I just hope you continue to struggle on. I want to see how she solves those mysteries when she's 80. Miss Marple on horseback!

Joy said...

right now we're somewhat broke (hubby is in construction, times is tough babe!) and I haven't been able to get one of your books yet. I am seriously looking forward to reading your first and gobbling up all the rest, believe me.

I love mystery. I love the good ones, where you cannot tell who did it. I love old school, like Agathat Christie. My dad and I have read them all, several times. I love Sir Arthur Conan Doyle. I also love Tony Hillerman. Mystery is an amazing genre. (babblng, sorry) And I adore Stephen King, he is a wordsmith.

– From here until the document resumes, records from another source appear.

Calculated properties

DFT (PBE) run on Ag2CdMnCl6 (space group R3) finished: effective mass of electrons = 0.30 m_0
DFT (PBE) run on Pb₂SSe (space group R-3m), +3% shear strain between [1-100] and [0001] (remark: without LO-TO splitting) finished: top zone-centre optical mode = 186 cm-1
DFT (PBEsol) run on K₂Zn₆O₇ (space group P4₂/mnm), -0.8% biaxial strain in the (001) plane finished: V/N = 13 A^3/atom [expt.: unstrained K2Zn6O7 (P42nm): volume 13.20 Å³/atom (diffraction)]
DFT (PBE) run on KLaSn₂O₆ (space group P4/mmm) finished: computed band gap = 1.2 eV
DFT (PBE) run on LiFeS₂O₈ (space group C2/m), at 4 GPa finished: net spin moment = 0.4 μB per atom
rigid-ion Morse (force field) run on SnGe₃O₈ (space group Cmmm) finished: V/N = 10 A^3/atom
HSE06@PBE run on tetragonal platinum(II) sulfide finished: computed lowest direct bandgap = 1.608 eV [expt.: optical gap 0.8 eV (298 K)]
PET-OMat-S (machine-learned potential) run on rock salt tantalum carbide finished: bulk modulus B = 323 GPa [expt.: bulk modulus 330 GPa (298 K, isothermal)]
GFN1-xTB (tight binding) run on GeSi₉ (space group R3m), +3% biaxial strain in the (0001) plane finished: computed lowest direct bandgap = 0.840 eV
HSE06@PBE run on Li₁₆Nb₂N₈O (space group R-3), -0.8% biaxial strain in the (0001) plane finished: computed band gap = 4.6 eV
DFT (r2SCAN) run on Nb3WCo12 (space group P4/mmm) (remark: doubtful: it includes the strain energy of another functional's geometry) finished: E_form = 0.0 eV/atom
DFT (PBE) run on barium zirconate (BaZrO₃) (space group P4mm), on the lattice of PbZrO3 finished: computed band gap = 3.1 eV [expt.: unstrained BaZrO3 (cubic perovskite, Pm-3m): band gap 5.3 eV]
DFT (r2SCAN) run on Si₃CSn₂ (space group P3m1), +3% biaxial strain in the (0001) plane finished: unit-cell parameter a = 3.995 Å, c = 9.540 Å, crystal density = 4.203 g/cm^3, average nearest-neighbor distance = 2.233 Å, shortest C–neighbor distance in the first coordination shell = 1.897 Å, distance from C to its farthest first-shell neighbor = 1.897 Å
PET-OMat-S (machine-learned potential) run on Fe₂CoNi (space group P4/mmm) finished: E_form = 0.0 eV/atom
GFN1-xTB (tight binding) run on Sn₂GeSi (space group R3m), +2.4% biaxial strain in the (0001) plane finished: elastic strain energy = 9.447 meV per atom, mean biaxial stress (tension positive) = 2.283 GPa
HSE06@PBE run on cubic silver tantalate finished: computed lowest direct bandgap = 4.199 eV
DFT (PBEsol) run on CaMn₂SbBi (space group P3m1), -0.8% uniaxial strain along [11-20] finished: largest on-site spin moment = 3.753 Bohr magnetons
DFT (PBE) run on tungsten trisulfide (WS₃) (space group P4/ncc) finished: reciprocal of the direction-averaged inverse hole effective mass = 0.991 m_0
DFT (PBEsol) run on Ba2La2MnO6 (space group I4/mmm) finished: E_form = -2.7 eV/atom
DFT (PBE) run on technetium dioxide (TcO₂) (space group P4₂/mnm) finished: E_form = -1.4 eV/atom [expt.: TcO2 (P21/c): formation enthalpy -433.3 kJ/mol (298 K)]
DFT (r2SCAN) run on B8 iron(II) oxide (space group P6₃/mmc), +4.5% uniaxial strain along [11-20] finished: net spin moment = 0.0 μB per atom
DFT (r2SCAN) run on CsCl-type ruthenium monosilicide (space group Pm-3m), +3.6% shear strain between [001] and [110] (remark: doubtful) finished: density of states N(E) averaged over approximately E_F ± 0.2 eV = 0.097 states/eV per atom
hybrid DFT (HSE06) run on Y₂Ga₃Al₃N₈ (space group Pm) finished: computed lowest direct bandgap = 3.728 eV
hybrid DFT (HSE06) run on cubic strontium titanate (space group Pm-3m), +2% uniaxial strain along [001] finished: computed lowest direct bandgap = 3.600 eV [expt.: unstrained SrTiO3 (cubic perovskite, Pm-3m): smallest direct gap 3.75 eV]
DFT (r2SCAN) run on RuCo₂NiSi₈ (space group Cm), at 8 GPa finished: density of states N(E) averaged over approximately E_F ± 0.4 eV = 0.308 states/eV per atom
DFT (LDA) run on Au₆AsPO₈ (space group P23) (remark: doubtful) finished: density of states N(E) averaged over approximately E_F ± 0.4 eV = 0.318 states/eV per atom
SevenNet-l3i5 (machine-learned potential) run on Hf₂MoTiO₈ (space group Pmm2) finished: minimum optical phonon frequency ω_min at the Γ point (imaginary modes negative) = -118.3 cm-1
MACE-MPA-0+D3(BJ) (machine-learned potential) run on CaTaVO6 (space group F-43m) (remark: without LO-TO splitting) finished: top zone-centre optical mode = 929 cm-1
DFT (LDA) run on GaVS₂Se₂ (space group P-4m2), -4.5% biaxial strain in the (001) plane finished: computed band gap = 0.0 eV
PET-OMat-S (machine-learned potential) run on titanium arsenide (TiAs) (space group Fm-3m) finished: VRH shear modulus G = 49.92 GPa, VRH Young's modulus = 130.9 GPa, ΔE relative to P63/mmc = 95.89 meV per atom, Poisson's ratio ν_H in the Hill approximation = 0.311, longitudinal wave velocity of the polycrystalline aggregate = 5.593 km/s, v_t (polycrystal) = 2.928 km/s
DFT (PBE) run on IrCo₃ (space group Cmc2₁), +1.6% biaxial strain in the (001) plane, other dimensions held finished: average nearest-neighbor distance = 2.559 Å, shortest Co–neighbor distance in the first coordination shell = 2.557 Å, distance from Co to its farthest first-shell neighbor = 2.648 Å
DFT (PBE) run on MgHg₃Ge₂Se₈ (space group C2), +1.6% biaxial strain in the (001) plane, other dimensions held finished: computed band gap = 0.5 eV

I guess I just wanted to tell you that to me, it's awe inspiring that you are a published author. I've always wanted to write, but I don't have that gift. I love to read and I do that a lot.

So I guess maybe you're just stretching your "legs". Maybe you need to experience a different medium right now. Obviously you are successful and good at what you do. I have faith that you will get back into your novel and get it done. I guess deadlines are stressful, and I'm sorry that's part of your deal.

Sorry for blabbing, I'm done now!

Joy said...

where'd that "t" come in on Agatha's name??? whoops.

Anonymous said...

Laura, What if it was a horse that was murdered? Maybe for the insurance money (as has happened in real life...)? The "chase" could involve Gail leading the next victim to safety. And Gail's horses could be in danger of being murdered as blackmail?
Writing's a tough job. Good luck!

Anonymous said...

KD, Joy, and mugwump, you guys are making it seem worthwhile to keep working on #11. And still learning--its a great suggestion. I'm hampered by the fact that I have a hard time putting Gail's horses in danger, even on the page. I have done the "horses murdered for the insurance money" plot though. I won't tell you in which book--it might spoil the story if you ever read it. Many of my plots are taken from stuff that's happened in real life. Life is inevitably full of stuff that is too unbelievable to even put in a work of fiction. I find plenty of material in the local horse world, believe me.

mugwump said...

joy-we all know what an asshat is. Now we just need to define agat-hat.

Joy said...
This comment has been removed by the author.
Joy said...

If you figure it mugwump, let me know, cause I have no idea!

Jami Davenport said...

Laura, I hate doing the first draft. Once that's done, I love going back and editing and layering in the character's personalities and the emotions.

I love writing the first three chapters. In fact, I'm the queen of the first three chapters. Now if I could only write the 2nd half of a book as well as the first half. Unfortunately, I get impatient to finish it then I don't do nearly as good of a job.

Like you, I'm procrastinating. I'm almost done with my current WIP, yet here I am, commenting on posts, checking My Space, etc.

The Gift Horse took me FOREVER to finish for some reason. It has a mystery in it, too, though it's primarily romance.

BobbieNoSocks said...

I'm glad you're blogging. Just self published my first novel... You're helping me ... that's for sure.